Controversial vote: Zimbabwe’s president re-elected

Status: 08/27/2023 02:22 am

According to the election commission, Zimbabwe’s President Mnangagwa was confirmed in office with almost 53 percent of the votes – which the opposition immediately rejected. International observers had criticized the circumstances of the vote.

In Zimbabwe, incumbent Emmerson Mnangagwa has reported a victory in the presidential election, which observers have judged to be insufficiently free and fair. The 80-year-old was able to secure almost 53 percent of the votes cast, the most promising opposition candidate Nelson Chamisa received 44 percent of the votes, as the election commission in the capital Harare announced.

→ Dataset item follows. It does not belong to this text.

DFT results

With MACE-MPA-0 (machine-learned potential), we obtain for NiCo4Lu in P-6m2 an elastic constant C44 of 64.45 GPa.
Calculations on Zn3Cd3STe5 in P3m1 with PBEsol+D3(BJ) yield a mean electron effective mass of 0.10 m_e.
Calculations on Nb4AsP3 in Pmm2 with r2SCAN yield a calculated band gap of 0.0 eV.
Calculations on SnSiC2 in R3m with PBE0@PBE yield a calculated band gap of 2.4 eV.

According to preliminary results, the governing party ZANU-PF was also able to secure a majority in parliament. Mnangagwa is now expected to serve a second five-year term as president. He came to power in 2017 – as the successor to longtime head of state Robert Mugabe – after a military coup.

Opposition doesn’t accept result

Mnangagwa’s main challenger, Nelson Chamisa, who heads the opposition Citizens’ Coalition for Change (CCC) party, received 44 percent of the vote, according to the Electoral Commission. However, a spokesman for the CCC stated on the news service X, formerly Twitter, that his party rejected “any result hastily compiled and published without proper verification”.

The head of the European Union observer mission said on Friday that this week’s elections in Zimbabwe took place in a “climate of fear”. Among other things, there are said to have been delays in voting, a ban on rallies and one-sided reporting in the state media. Observers from the African Union also complained, among other things, that supporters of Chamisa had been intimidated.

Due to delays in voting, Mnangagwa had extended the elections by one day. “Chaos” in some constituencies, reported by the AFP news agency, reinforced the allegations of manipulation. According to the electoral commission, turnout was 69 percent.